I suggested that in a friendly manner to a mother answering her kid’s question, and she looked at me like I was from the moon.

  1. She might have been a 'ferner. Don’t most Americans know it?

  2. I also remember the junior-high-school comeback “half past the cow’s ass, quarter to his balls.” Isn’t there a nice one, sayable by parents, with something “…a freckle,…?”

  3. Anyone know any similar non-English (or British only) responses?

We used that phrase in Canada (specifically rural Ontario) when I was growing up. The variant you’re thinking of is “half past a freckle, quarter to a hair,” which was also common. I never heard the cow’s ass/balls variant, which is surprising because we were a farming community. I will, however, point out its anatomical incorrectness: cows are females and hence don’t have balls.

Two hairs past a freckle…said while looking at one’s non-watch-bearing wrist. People don’t wear watches as much these days (due to cellphones) so that particular pantomime will probably fade further.

I’d never heard the kissing one.

Where’'d you grow up?

I’m afraid I’d look at you as if you were from the moon, too. I’ve never heard the kissing thing. Or the one about the cow’s ass, either.*

As for the “freckle” thing, that one I know. If someone asks you the time, you look at your wrist as if looking at your wrist watch. Only, of course, you don’t have one**, so you say the time is “a hair past a freckle”. You do, of course, have hair there. And maybe a freckle.

  • It does, perhaps, explain the name of a store not far from here at Hampton Beach, NH. It’s a leather store called “The Cow’s Ass”. It doesn’t have to be related to your time-telling whimsy, but it possibly explains it.

** If you’re actually wearing a wristwatch, of course, this response makes no sense. You’ll have to modify your response and talk about a cow’s ass, or something.

Interesting. May I ask that posters, if they don’t mind, note if they are American-raised?

I’m surprised that “everyone” doesn’t know it. Maybe it’s an East Coast thing.

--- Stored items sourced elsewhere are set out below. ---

{"formula": "Ga0.7Dy0.3O1.5/Si heterojunction", "xc": "ML-r2SCAN with hybrid band edges", "remark": "a learned potential made the glass; this method failed a lab check; 4f levels left out", "conduction band lineup (Ga0.7Dy0.3O1.5 measured from Si) [eV]": 0.2}
{"formula": "Nb(110)/1L-BiOCl junction", "xc": "ML-r2SCAN+rVV10", "energy per unit area to separate the interface into unrelaxed slabs [J/m²]": 1.0}
{"formula": "KBe2(BO3)F2", "sg": "R32, #155", "xc": "ML-r2SCAN", "effective hole mass [m₀]": 3}
{"formula": "HfO2 with a Ta3Cu overlayer", "xc": "ML-r2SCAN", "remark": "a learned potential made the glass; this method failed a lab check", "effective work function [eV]": 3.8}
{"formula": "stack of two NbIrS4 monolayers", "xc": "ML-r2SCAN+rVV10", "remark": "this method failed a lab check", "interfacial work of separation [J/m²]": 0.35}
{"formula": "(103) KTl2Sn2 surface", "sg": "I4/mmm, #139", "xc": "ML-r2SCAN+rVV10", "work function φ [eV]": 3.7}
{"formula": "NiSi(BO3)2", "sg": "R-3, #148", "case": "neutral vacant O site, oxygen-rich environment", "xc": "ML-r2SCAN+U", "defect formation enthalpy ΔH_f [eV]": 6.9}
{"formula": "Fe15Pd44B", "sg": "P4/m, #83", "xc": "ML-r2SCAN", "formation energy [eV/atom]": -0.1}
{"formula": "Ni2TiSb", "sg": "C2/m, #12", "case": "Ni interstitial migration, path: the easiest", "xc": "ML-r2SCAN on a learned potential's paths", "migration energy [eV]": 0.8}
{"formula": "SiO2 with a Pt3Mn overlayer", "xc": "ML-r2SCAN", "remark": "a learned potential made the glass", "work per unit area to separate the interface without relaxation [J/m²]": 0.6}
{"formula": "CdS1−xTex (x = 0.25)/InxAl1−xAs (x = 0.875) interface, pseudomorphic on InP(110)", "xc": "ML-HSE06+SOC", "remark": "this method failed a lab check", "valence band lineup (CdS0.75Te0.25 measured from In0.875Al0.125As) [eV]": -0.7}
{"formula": "Bi3ScTa12O36", "sg": "Cm, #8", "xc": "ML-r2SCAN, quasi-harmonic to first order", "mean linear thermal expansion coefficient at 300 K from r2SCAN [10⁻⁶/K]": 5}
{"formula": "GdBiO4", "sg": "P21/c", "xc": "ML-r2SCAN", "conduction-band effective mass [m₀]": 0.5}
{"formula": "PbHfO3/BaHfxTi1−xO3 (x = 0.75) interface, pseudomorphic on SrHfO3(001)", "xc": "an ML model of a dielectric-dependent hybrid+SOC", "remark": "this method failed a lab check", "valence band lineup (PbHfO3 measured from BaHf0.75Ti0.25O3) [eV]": 1.0}
{"formula": "In0.6875Al0.3125P/Al0.875Ga0.125P0.5625Sb0.4375 on Ge(110)", "xc": "ML-HSE06+SOC", "remark": "this method failed a lab check", "valence band lineup (In0.6875Al0.3125P measured from Al0.875Ga0.125P0.5625Sb0.4375) [eV]": -0.6}
{"formula": "TlIn7Te6Se2", "sg": "C2, #5", "xc": "ML-r2SCAN+rVV10", "conduction-band effective mass [m₀]": 0.21}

ETA: Reminds me of another favorite inquiry, finding out from my wife Things They Say in Brooklyn Only.

We didn’t use a cow’s hindquarters. It was a horse’s. We also did the half past a freckle as a sarcastic answer when they could see you didn’t have a watch. Never heard the kissing one. Born and bred West Virginian, but spent all of my summers in Chicago growing up.

NM

What the hell: I, OP, officially allow the hijack:** things your mother (or “they”) say about freckles.**

Never heard the kissing one. For us it was half past the monkey’s ass.

Cleveland born and bred, with roots in western PA. I’ve never heard the kissing one. I have heard the freckle one and the ass/balls one, but I think the animal for the latter was a monkey, not a cow or a horse.

I have a vague memory that I might have heard the kissing thing before, but it must have been decades ago and it certainly was not common. Perhaps I heard an older relative say it once or twice. I’m sure I’ve never said it myself. I was born in Chicago in the mid 1950s.

Why do you think that it would be universally known? Have you ever heard it in mainstream media?

I vaguely recall the hair/freckle thing, as well as the ass/balls bit.

Never heard the kissing thing at all (born and raised in rural South Dakota).

ETA: on further review, it was definitely “half past a monkey’s ass, quarter to his balls”!

Oh, I don’t know, but I remember the (valid) line somewhere in Portnoy’s Complaint that for years he always that “spatula” was a Yiddish word.

FTR, for years I thought, based on table-talk, that “camp” meant only one thing, “concentration camp.”

Also, perhaps feeling gooey, that the “kissing time” expression is so nice I like to think it should be universal. :slight_smile:

Never heard of it. I’ve lived on both coasts. Is this midwestern?

It does seem like an unusual expression.

I grew up in northern WV and my experience was the same. Never heard the kissing one. Heard the freckle one and the animal was a monkey in that one.

Northern WV is very similar culturally to western PA. We even say yinz on occasion, just like the Pittsburghers.

Score so far: 1 American, me. 1 Canadian, D18

:confused: “yinz”?

Never heard of it, but I am young compared to a lot of people on this board. Maybe generational?

ETA: Be careful out there. These days that phrase could be construed as sexual harassment. I can only image an older person saying it, so they may be able to get away with it.

Whereabouts? I’m from Mo’town. Grew up in the mountains though.